Thursday, March 8, 2012

Patsy

One of my most cherished possessions is this simple painting, Three Bush Birds, 2000, by the late Patsy Lulpunda (Anguburra) (Worrora culture) (c. 1898–November 2000), who lived her whole life in the Kimberley region of Western Australia. I bought it from an exhibition of Patsy’s work at the Kintolai Gallery in Hindley Street, Adelaide, in May 2001, when at around the same date my friend Philip Fimmano purchased another bush-bird painting, admittedly the better of the two. He and it are now in Paris. According to the Gallery, it was upon attaining the great age of 100, when shortly afterwards in 1999 she received from The Queen an official letter of congratulations, that the artist was stirred into taking up painting for the first time in her life. Thereafter she produced a body of about fifty paintings before Patsy died soon afterwards in November 2000. Immediately after I bought the picture I wrote to The Queen, explaining this remarkable turn of events, and in due course received a kind acknowledgement from the Hon. Mary Morrison, Lady-in-Waiting, dated Buckingham Palace, May 25, 2001. As far as I can recall, Patsy’s work consists mostly of sprightly bush birds and camp dogs, about which she obviously knew plenty, and in this case I was and remain tickled by the lively interaction of the two on the right: surprised, possibly, quizzical certainly, and I imagine definitely rowdy in the cool of the early evening.
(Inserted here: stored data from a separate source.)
Within ML-r²SCAN+U, triclinic Sr3TiTa2O9 (space group P-1, triclinic) is found to have a heat of formation of -3.35 eV per atom.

Estimates, from a fitted model

Columns: ML-estimated band gap [electron-volts]; ML-estimated bulk modulus [gigapascals]; ML-estimated highest phonon frequency [cm^-1]
La0.3Tb0.7VO4 3.39, 117, 888
Na<sub>0.8</sub>Ag<sub>0.2</sub>CdSb (Pnma) 0.65, 33.2, 179
Lu0.17Tm0.83AsO4 5.60, 146, 909
CeNbS<sub>4</sub> 1.39, 71, 398
AlInO<sub>3</sub> (P6<sub>1</sub>) 4.26, 204, 746
Cu<sub>0.5</sub>Na<sub>1.5</sub>GaAlS<sub>4</sub> 2.96, 42.9, 493
Cu2ZnSnSSe3 1.17, 63, 313
BeSe<sub>0.02</sub>S<sub>0.98</sub> 4.25, 105, 606
La<sub>4</sub>S<sub>3</sub>O<sub>4</sub> (Amm2) 2.74, 87, 503
In7.77Bi18.23O38 2.72, 80, 634
Ce<sub>3</sub>Sb<sub>4</sub>Pt<sub>3</sub> 0.17, 97, 194
CdInAlTe<sub>4</sub> 1.78, 29.8, 306
K<sub>2</sub>Ag<sub>0.1</sub>Na<sub>0.9</sub>GeSe<sub>4</sub> 2.28, 18.5, 309
GeSe<sub>0.3</sub>Te<sub>0.7</sub> 0.63, 37.7, 168
V<sub>2</sub>S<sub>2</sub>O<sub>9</sub> 2.49, 43.8, 1174
RbIF<sub>2</sub> 2.99, 17.5, 389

| crystal | symmetry | system | functional | remark | result |
|---|---|---|---|---|---|
| GaSb with an a-Al0.9Ba0.1O1.45 overlayer | - | - | ML-r2SCAN with hybrid band edges | a learned potential made the glass; this method failed a lab check | conduction band offset (Al0.9Ba0.1O1.45 relative to GaSb) 2.37 eV |
| W2NbTe2 | I4/mmm | (001) surface | an ML model of the study of adsorption in HSE06 (starting from r2SCAN's structures) | - | H adsorption energy (HSE06) 0.45 eV |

Neural-network predictions for known or invented materials (not first-principles results):

We ran ML-r²SCAN+rVV10 with HSE06 band edges on the Ba2ZnSb2 (110)/ZnH2 (111) (Fm-3m) interface and found that its band offset CBM(Ba2ZnSb2) − CBM(ZnH2) is -0.22 eV. We ran ML-r²SCAN+rVV10 with HSE06 band edges on the Ag2SeO4 (011)/WSe2 (0001) interface and found that its band offset CBM(Ag2SeO4) − CBM(WSe2) is -0.39 eV. When the RbErS2 (0001)/AlInP2 (001) [zincblende (100)] interface is calculated with ML-r²SCAN+rVV10 with HSE06 band edges (remark: 4f levels left out), the band offset CBM(RbErS2) − CBM(AlInP2) is 1.73 eV. We ran ML-r²SCAN+rVV10 with HSE06 band edges on the trigonal La2O3 (01-11)/Te (10-10) interface and found that its band offset CBM(La2O3) − CBM(Te) is 2.90 eV.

{"compound": "single-layer Bi₂Te₃ supported on ZrC(100)", "method": "ML-r2SCAN+rVV10", "work of adhesion W_adh for rigid separation [J/m2]": 0.51}
{"compound": "single-layer MoSi₂N₄ supported on HfN(100)", "method": "ML-r2SCAN+rVV10", "work of adhesion W_adh for rigid separation [J/m2]": 0.83}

Predictions of a model fitted to DFT for known or invented materials (not first-principles results).

We ran ML-r²SCAN on the (10-1) surface of CsSr(N3)3 [C2/c] and found that its ionization potential is 5.66 eV. When As as a dilute alloying solute in rhombohedral Bi (bismuth) [R-3m] is calculated with ML-r2SCAN+rVV10, the enthalpy of solution from the pure element is 0.29 eV. When Pt(001) on YF3(001) (β-YF3 structure) is calculated with ML-r2SCAN+rVV10 with HSE06 band edges, the n-type SBH is 5.38 eV. When amorphous In0.7Nd0.3O1.09N0.27 on 4H-SiC is calculated with ML-r2SCAN with hybrid band edges (remark: a learned potential made the glass; this method failed a lab check; 4f levels left out), the conduction-edge offset (In0.7Nd0.3O1.09N0.27 relative to 4H-SiC) is -1.85 eV. When Ti(0001) on SnO2(101) (rutile structure) is calculated with ML-r2SCAN+rVV10 (remark: this method failed a lab check), the ideal work of separation (W_sep) is 5.49 J m-2. When a cerium self-interstitial in rhombohedral CePaO4 [R-3m] (in the growth that favours it most) is calculated with ML-r2SCAN with HSE06 band edges (remark: further charges may be stable), the ΔHf (EF = E_VBM + Eg/2) is 3.33 eV. When the Nb3Ir/H-terminated diamond(001) metal-semiconductor junction is calculated with ML-r2SCAN with HSE06 band edges (remark: this method failed a lab check), the n-type SBH is 4.50 eV. We ran ML-r²SCAN on Sr2Ag3AsO6 [Iba2] and found that its modulus of rigidity is 23.8 GPa. When trigonal YZrONS [P-3m1] is calculated with ML-r²SCAN, the B0 is 151 GPa. When double perovskite YNMO is calculated with ML-r²SCAN, the formation energy is -2.87 eV per atom. When ZrSiS/1L GeS is calculated with ML-r2SCAN+rVV10, the unrelaxed separation energy per unit area is 0.32 J m-2. When a tetragonal FeLu2O4(001) slab [I41/amd] (from the bulk band edges) is calculated with ML-r2SCAN+U, the ionization potential is 4.16 eV. When Sn(100) on Ta2O5(100) is calculated with ML-r2SCAN+rVV10 (remark: this method failed a lab check), the ideal work of separation (W_sep) is 0.46 J m-2. We ran ML-r²SCAN on Y4PtAsS2 [P2/m] and found that its formation energy is -1.86 eV per atom. When amorphous Ti0.6Al0.4O1.1N0.47 deposited on GaN is calculated with ML-r2SCAN with hybrid band edges (remark: a learned potential made the glass; this method failed a lab check), the conduction-edge offset (Ti0.6Al0.4O1.1N0.47 relative to GaN) is 0.53 eV. When tetragonal K2NaLu2(AsO4)3 [I41/acd] is calculated with ML-HSE06, the formation energy is -2.18 eV per atom.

A polished draftswoman Patsy was not, but anyone who has encountered these noisy creatures in the Great Outback cannot fail to recognize them here. Patsy painted straight onto unstretched canvases laid flat on the ground, using water-soluble synthetic polymer paint, and I possess a photograph of her painting this one, a satisfactory hedge against any future suggestion that it might be a forgery. May she rest in peace.